The Mercantile deal is expected to close next quarter. PNC spokesman Brian Goerke said the company would start converting branches in the months after the deal's completion.

To minimize customer and employee defections, Mr. Goerke said, PNC plans to appoint a regional president for the Washington/Baltimore area, hire a community development officer, and establish a local advisory board. It is also establishing a charitable foundation for the region, and plans to appoint a local distribution committee for the foundation.

"So there will definitely be a local feel to the management of what's going on down there," Mr. Goerke said.
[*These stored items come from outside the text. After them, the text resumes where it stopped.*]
We ran r2SCAN meta-GGA on Al2B3N5 (No. 44) (pressure: 6 GPa) and found that its longest distance from N to its first shell of neighbours is 1.652 Å and its change in volume is -1.954 %.

When ZnCd4STe4 (No. 160) is calculated with r2SCAN meta-GGA, the volume is 31.8 Å³ per atom.

When Li2CN2 (I4/mmm) is calculated with r2SCAN meta-GGA, the mean electron mass is 0.73 electron masses.

When NiPtCo2 (No. 139) ((100) in-plane biaxial strain of -3%, no out-of-plane cell relaxation) is calculated with DFT (PBEsol) (remark: without LO-TO splitting), the top optical phonon is 288 cm⁻¹.

When In2ZnSr3 (No. 123) is calculated with DFT (PBEsol), the density of states within about 0.2 eV of the Fermi level is 0.625 states/eV per atom, the Drude plasma energy (mean over directions) is 4.689 eV, the Drude plasma energy (in the basal plane) is 4.712 eV, the Drude plasma energy (along c) is 4.643 eV, the resistivity times mean free path, ρλ (mean over directions) is 14.85 10⁻¹⁶ Ω m² and the resistivity times mean free path, ρλ (in the basal plane) is 15.31 10⁻¹⁶ Ω m².

When SnRaCl5F (No. 8) is calculated with MVS, the mean electron mass is 0.59 electron masses.

We ran rMS-RPBEl on BaAgZnGa2 (I-4m2) and found that its density of states within about 0.2 eV of the Fermi level is 0.542 states/eV per atom.

When BiPtBaO6 (No. 149) (uniaxial strain ε = -0.5% along [11-20]) is calculated with HSE06 hybrid DFT (remark: doubtful: the cell isn't fully relaxed), the calculated band gap is 0.00 eV.

We ran DFT (PBEsol) on Al2NbTi3C2 (No. 156) and found that its lowest optical phonon at the zone centre (negative if imaginary) is 93.51 cm⁻¹.

We ran rSCAN on MgKRbCl4 (No. 107) and found that its volume is 27.8 Å³ per atom.

When ruthenium aluminide (No. 10) is calculated with HSE06 hybrid DFT, the density of states within about 0.4 eV of the Fermi level is 0.617 states/eV per atom.

When ZnBaGe (No. 194) is calculated with PET-MAD-S 1.6 (machine-learned potential) (remark: without LO-TO splitting), the top optical phonon is 192 cm⁻¹.

When BiZn4TeSBr (No. 119) is calculated with HSE06 hybrid DFT, the volume is 23.7 Å³ per atom.

We ran DFT (PBEsol) on tribarium diantimonide (No. 164) and found that its lowest optical phonon at the zone centre (negative if imaginary) is 59.08 cm⁻¹.

We ran r2SCAN meta-GGA on AlIn4N4Sb (No. 160) (remark: doubtful) and found that its density of states within about 0.2 eV of the Fermi level is 0.163 states/eV per atom.

When Hf3Si4C7 (R3m) (on the lattice of Ti3Si4C7) is calculated with r2SCAN meta-GGA (remark: without LO-TO splitting), the top optical phonon is 974 cm⁻¹.

We ran DFT (PBEsol) on CuTiGe (No. 129) (keeping the ZrCuGe lattice) and found that its resistivity at 300 K is 25.0 μΩ cm.

When cobalt monoboride (No. 63) (+1.12% [010]/[100] shear strain) is calculated with r2SCAN meta-GGA, the lowest optical phonon at the zone centre (negative if imaginary) is 193.1 cm⁻¹.

When AgAuCl6 (No. 148) (-1% isotropic strain within the (0001) plane) is calculated with r²SCAN+D3(BJ)-ATM, the calculated smallest direct gap is 0.511 eV.

We ran r2SCAN meta-GGA on Ca6SiGeO2 (No. 225) (remark: doubtful: the cell and its end members may not have kept one structure) and found that its energy of mixing from Ca3GeO and Ca3SiO in the Pm-3m structure is 0.003 meV/atom.

When IrAgCu2 (P4/mmm) (at 2.5 GPa) is calculated with r2SCAN meta-GGA, the lattice constant a is 2.714 Å, the lattice constant c is 7.311 Å, the density is 13.17 g/cm³, the mean distance to the nearest neighbour is 2.623 Å, the shortest distance from Cu to its first shell of neighbours is 2.595 Å and the longest distance from Cu to its first shell of neighbours is 2.714 Å.

We ran DFT (PBEsol) on B2 CoAl (Pm-3m) (+3% biaxial strain in the (111) plane, other dimensions held) and found that its lowest optical phonon at the zone centre (negative if imaginary) is 290.4 cm⁻¹.

We ran DFT (PBEsol) on ZnMg2N2 (No. 139) (pressure: 4 GPa) (remark: without LO-TO splitting) and found that its top optical phonon is 739 cm⁻¹.

We ran r2SCAN meta-GGA on In3CuRh2Mg3 (No. 189) and found that its resistivity from phonons at 300 K (in the basal plane) is 16.34 μΩ cm, its resistivity from phonons at 300 K (along c) is 25.64 μΩ cm, its electron-phonon coupling constant λ is 0.318 and its electrons' mean free path at 300 K is 9.791 nm.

He said PNC management is confident that Mercantile customers will stick with PNC. "We feel that we bring a greater product capability that relationship-people should be pleased to utilize," he said.

PNC has allotted $8 million for employee retention, but Christopher Marinac, an analyst at FIG Partners LLC in Atlanta, said that would not be nearly enough to entice talented lenders to stay. Mercantile has 3,667 employees, he said, so the retention bonuses would work out to less than $2,200 per person.

"I don't know how many loan officers are going to stay for two grand," he said.

Rod Taylor, the founder and CEO of the Atlanta consulting and recruiting firm Taylor & Co., said it is unlikely PNC would spread retention bonuses evenly among all employees.

And money alone will not determine whether employees stay or go, Mr. Taylor said. More important to retention, he said, is that acquiring companies treat employees of the selling company fairly, not like "second-class citizens."

It is in PNC's best interests to make Mercantile employees feel welcomed, Mr. Taylor said. The banking industry has a "critical shortage" of employees with skills and experience in commercial credit, he said, and "PNC understands that."